In a 5-2 vote, an Assembly committee in California approved a proposal to ban tackle football for children under 12, advancing it to the full legislature. Assembly Bill 734, introduced by Democrat Kevin McCarty of Sacramento, aims to prohibit full-contact football for kids under 12, redirecting them towards flag football. This is the third time McCarty has proposed the bill, emphasizing concerns about the safety of young children engaging in tackle football. The proposed legislation outlines a gradual phase-out, starting with children under 6 in 2025, extending to those under 10 in 2027, and encompassing all kids under 12 by 2029.

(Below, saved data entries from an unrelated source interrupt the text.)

Approximate values: calculated results with some random noise added.

Applied to C in place of Ge or Si at the interface of Ge on Si(110) (1.59×10¹⁴ per cm²), approximate r²SCAN gives the energy difference ΔE (substitutional site in the 3rd Si atomic plane minus main interfacial site) as about 0.01 eV.
In the approximate HSE06 description of In on Hf's site next to interstitial Li in monoclinic HfO2 (P21/c), the binding energy Eb for neutral pair from neutral constituents (positive means attraction) is about 5.10 eV.
The approximate r²SCAN data give the grain boundary segregation free energy for Rh with Bi in solid solution (450 K) as about -1.04 eV.
System: Bi in place of Ge or Si at the interface of Ge on Si(110) (0.8×10¹⁴ per cm²); functional: approximate r²SCAN; ΔE_seg (bulk Si → interface): about -0.1 eV.
[approximate HSE06] The metastable (0/−1) CTL above the VBM for a La–Y defect pair (La_Hf–Y_Hf) in Hf1 O2 (Pca21, orthorhombic) is about 1.39 eV.
Q: What is the approximate r²SCAN lowest site segregation energy ΔE_seg for Ir with Ag in solid solution (850 K)? A: -0.91 eV.
If approximate HSE06 is used for a C–Ga defect pair (C_N–Ga_i) in Ga1 N1, the resulting (+2/0) CTL above the VBM is about 2.47 eV.
In the case of substitutional In on the Al or Ga site at the AlN/GaN(0001) heterointerface (sheet concentration of 2.85×10¹⁴ atoms/cm²), the E_seg (relative to bulk GaN) from approximate HSE06 is about -0.19 eV.
When ZrSe3/In2Se3-tet bilayer is treated with approximate r²SCAN+rVV10 with HSE06 band edges, the barrier height for electrons going from the bottom layer to the top layer is -0.5 eV.
In approximate r²SCAN, the energy barrier for three-dimensional migration associated with interstitial Ge (Ge_i) diffusion in tetragonal SrTiO3 (I4/mcm, tetragonal, net charge +4) is 0.43 eV.
The barrier to migration along the (0 0 1) plane for interstitial C (C_i) diffusion in tetragonal SnO (P4/nmm, tetragonal, doubly negative) (remark: In r2SCAN a form with the displaced host atom further from the guest, or the host further rearranged, lies up to 0.8 eV below the lowest compact form), according to approximate r²SCAN, is 0.98 eV.
Evaluating the migration energy barrier along the [1 0 1] direction for interstitial W (W_i) diffusion in monoclinic HfO2 (P21/c, monoclinic, doubly positive) (remark: The program warned of excitonic_instability at the lowest form or on the highest hop, so an electronic state may not be the lowest; At the highest saddle the closed shell isn't the lowest electronic state; If the spin changes on the way, to 2 unpaired electrons, the barrier in r2SCAN could be as low as 2.65 eV; If the spin changes on the way, to 2 unpaired electrons, the barrier in HSE06 could be as low as 2.78 eV) with approximate HSE06 gives 3.61 eV.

Supporters argue that the measure aligns with increased safety precautions amid growing awareness of concussion risks in football. The NFL, in particular, has been advocating for flag football and contributed to its inclusion as an Olympic sport in the 2028 games in Los Angeles. However, opposition to the bill is significant, with parents expressing reservations during the Assembly committee hearing. Some parents attended with their children in football uniforms, emphasizing their belief in the right to choose the sports their children play.
Ashley Bertram, a mother of three boys, criticized the proposal as an infringement on parental rights, highlighting the contradiction of being able to decide on matters like abortion but not children’s sports. Bertram, who has experience with both flag and tackle football, argued that flag football can be more dangerous due to the lack of similar protective gear. She emphasized that flag football is still a contact sport, with 7-year-old boys actively engaging in physical activity.
Tyrone Jones, a youth and high school football coach in the Bay Area, expressed concerns that the bill pushes the sport “in the wrong direction.” Jones argued that the potential benefits of football, such as character-building and discipline, could be lost by limiting it to flag football. Assemblymember Mike Gipson, a Democrat who supported the bill, contended that it doesn’t diminish the positive learning opportunities provided by football. Gipson, chairing the Assembly’s sports regulation committee, maintained that the bill merely advocates transitioning from tackle to flag football while retaining valuable learning experiences.